Other works in this series included “Paper Waitress” (2000), “I Remember” (2013), and “Cleanse” (2009), this last work performed by Mulgrew in a big, spot-lit wash basin where she luxuriates in the womanly pleasures of a bath—a spiritual as much as a physical purification.
 
After intermission, guest artist Ashley Searles performed Elevation, a new work inaugurating her Philadelphia performance career following years with companies such as Parsons Dance and Liz Lerman Dance Exchange. Against a grainy video backdrop of a rising moon that eventually floats off the screen, Searles, in stark black-and-white and pointe shoes, riles, rolls and rises like an awkward mermaid finding newly grown legs.
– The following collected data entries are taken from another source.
Task: estimate the PBEsol result for RbKZnSn (space group P21/m) (+1.2% biaxial strain in the (001) plane).
Answer: volume 36.4 Å³ per atom

Task: estimate the r2SCAN result for TiS (space group P63/mmc) (-3.6% uniaxial strain along [1-100], other dimensions held).
Answer: density of states within about 0.2 eV of the Fermi level 0.492 states/eV per atom, mean Fermi velocity 2.863 10⁵ m/s, energy relative to the unstrained cell 12.46 meV/atom and uniaxial stress, positive in tension -8.393 GPa

Q: What does HSE06 give for NaRhO₂ (space group R3m, No. 160)?
A: The calculated band gap is 3.14 eV.
When NaRhO2 (R-3m) is measured, the band gap is 1.8 eV (298 K, UV-vis diffuse reflectance).

Task: estimate the PBEsol result for CaSn₂S₃ (space group P3̄m1, No. 164).
Answer: formation energy -1.00 eV per atom

Q: What does r2SCAN+SOC give for V3TaN (space group Pm-3m)?
A: The formation energy is -0.54 eV per atom.

Q: What does PBEsol give for TaPd₂ (space group I4/mmm, No. 139)?
A: The lowest optical phonon at the zone centre (negative if imaginary) is 128.9 cm⁻¹.

Task: estimate the HSE06 result for Ti₃RuRh₂ (space group P4/mmm, No. 123).
Answer: volume 14.5 Å³ per atom

Task: estimate the rev-vdW-DF2 result for Na₂AgAsS₄ (space group I4̄, No. 82).
Answer: calculated smallest direct gap 1.088 eV

Task: estimate the r2SCAN result for CdSnTe2 (space group R-3m).
Answer: resistivity times mean free path, ρλ (in the basal plane) 62.02 10⁻¹⁶ Ω m² and resistivity times mean free path, ρλ (along c) 56.31 10⁻¹⁶ Ω m²

Q: What does HSE06+D3(BJ) give for NOF (nitrosyl fluoride) (space group P2₁2₁2₁, No. 19) (remark: doubtful: it relaxed to a cell whose proportions differ from the given one's by over 8%)?
A: The lowest optical phonon at the zone centre (negative if imaginary) is 31.58 cm⁻¹.

Q: What does r2SCAN give for ZnCdSi₂P₃As (space group P1, No. 1)?
A: The static dielectric constant is 12.1.

Q: What does r2SCAN give for SiGe (space group P6₃mc, No. 186) ((101̄0) in-plane biaxial strain of -0.5%)?
A: The calculated smallest direct gap is 0.951 eV.

Q: What does PBEsol give for SrCu₃S₃O (space group Pm, No. 6)?
A: The volume is 18.9 Å³ per atom.

Q: What does LDA give for defect zinc-blende Si₃P₄ (remark: doubtful: the gap is so narrow that the bands may be crossed or inverted)?
A: The calculated band gap is 0.09 eV.

Task: estimate the PBEsol result for CrCo₅ (space group P6̄2m, No. 189) (remark: doubtful).
Answer: transverse speed of sound in a polycrystal 3.881 km/s and elastic Debye temperature 591.5 K

Q: What does r2SCAN give for Ca₂NI (space group P6₃/mmc, No. 194) (at p = 1.5 GPa)?
A: The volume is 22.2 Å³ per atom.

Q: What does LDA give for RbCdTlCl₆ (space group P312, No. 149) (remark: doubtful: it relaxed to a cell whose proportions differ from the given one's by over 8%)?
A: The volume is 29.5 Å³ per atom.

Task: estimate the r2SCAN+SOC result for Pb₂HgSn₂S₅ (space group R3̄m, No. 166).
Answer: volume 24.5 Å³ per atom

Q: What does HSE06 give for IrPtCuAl (space group Pmmm, No. 47)?
A: The transverse speed of sound in a polycrystal is 2.426 km/s and the elastic Debye temperature is 341.2 K.

Q: What does r2SCAN+D4 give for Cu3SbSe4 (space group P-43m)?
A: The density of states within about 0.2 eV of the Fermi level is 0.306 states/eV per atom.

Task: estimate the r2SCAN result for CsRbSb₂STe₃ (space group P1, No. 1).
Answer: hole mass (harmonic mean over directions) 1.867 m_e, highest zone-centre vibration of the computed cell 343.7 cm⁻¹ and energy of mixing from Rb2Sb2STe3 and Cs2Sb2STe3 in the P1 structure -1.303 meV/atom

Along with the moon behind her, Searles rises to fullness, showing her considerable capacities to turn, stretch and balance, before sinking again to the floor—apparently much the wiser and satisfied for her moments of verticality and power.
 
Mulgrew’s new work, World of Dreams, was introduced in the program by a series of questions, including “What is and what makes an American? Is the American dream alive, breathing, misplaced, or has it been absorbed and impacted by the world we all live in?” The work opens with a quartet of dancers who follow Tait’s high-lifted white flag with movements that hint at Middle Eastern or Indian dance with mudras, flexed feet and eye gestures. A “Dance Hall” scene follows (here’s the Harry James music), with dancers hugging, whispering, giggling, swaying and partner-dancing. The movement becomes lusher and bigger, and breaks from pairs to a quintet dancing deliciously together until hoisting one of them (Megan Wilson Stern) aloft in a friendly, smiling pose. To a series of voice-overs about “what it means to be an American,” six dancers march, pivot, flail arms and bob heads, only to be calmed by Mulgrew’s entrance – now it is she bearing the white flag – as she slowly journeys across the stage’s long diagonal to wipe the space clear of the group’s sometimes chaotic images. For the last section of this work, “Hopes, Dreams, Aspirations,” the dancers don white-feathered wings. At first, I wondered if these were to represent American eagles, or maybe snowy owls—some of which flew over Pennsylvania this winter—but I soon realized the symbolism pointed to angels. The dancers carry and fly one another overhead, sway in a circle, dance big and wide, crash to the floor and then rise again, until an emotionally frenzied ending comes to a sudden halt as the lights fade. This work best illuminated the program’s dedication to Mulgrew’s recently deceased father, Robert Mulgrew.
 
It’s no minor feat to keep a company going for 28 years, as Anne-Marie Mulgrew has done. I’m glad she’s been able to grace Philadelphia with her persistence and generous programming. Onward!
 
 
Anne-Marie Mulgrew & Dancers Co., Christ Church Neighborhood House, May 16-18.